Amir Rana agreed: “India’s response to militancy in Kashmir is itself a big problem.” There is much nuance in the degrees of public sentiment which is inextricably tied to history and location. Rana added, for example, that Hafiz Saeed and Masood Azhar are popular among those people who had migrated to AJ&K from the Indian side.
History, it would seem, lingers especially poignantly for the families whose lives were upended between 1989 and 1999, necessitating relocation. There is a refugee camp in Muzaffarabad where over 5,000 people from Indian-Administered Kashmir had lived. Some of them want to go back to their original homes. “We have our own land in Occupied Kashmir and we don’t want to live here for the rest of our lives,” said a former fighter of a Kashmiri group.
This man, who described himself as a mujahid or freedom fighter, moved to AJ&K along with his family in 1993 from Kupwara. He said he made several visits to the Indian side after that but according to him cross-border infiltration became difficult after India fenced its side of the LoC in 2004.

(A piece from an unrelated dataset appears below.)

Calculated properties

CaPdP in P63/mmc (+2% biaxial strain in the (10-10) plane, other dimensions held) was studied in r²SCAN, where its average nearest-neighbor distance ⟨dNN⟩ equals 2.628 Å, its minimum first-shell coordination distance d_min of Ca equals 3.162 Å and its longest Ca–X distance (X = first-shell neighbor) equals 3.205 Å.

Background conversations with Kashmiri people suggested that Masood Azhar’s JeM doesn’t have an organised network in AJ&K anymore. It used to train people in the forests but they disappeared years ago, local sources told SAMAA Digital. (Authorities in AJ&K did not respond to repeated requests for comment.)
Much has changed in the last decade or so, but talking about the politics of the border still rouses sentiments in people like the former fighter. We don’t recognise the LoC as a border but see it as a “bloodline,” he added.
People like him and those who live in these zones have been closely watching the developments since Pulwama. “Jaish did it,” he said, hastening to add, “But it was Kashmir’s Jaish and Adil Ahmed Dar was a local boy.”
This man was not happy with the Pakistan government’s crackdown on JeM and JuD. He is a fan of what he said were Hafiz Saeed’s charitable activities and said he believed that Hafiz Saeed and Masood Azhar speak for the freedom of Kashmir. “You can’t call those people who highlight the Kashmir cause terrorists,” he argued. “If Jaish says that Kashmir should be freed, then it is called a terrorist organisation?”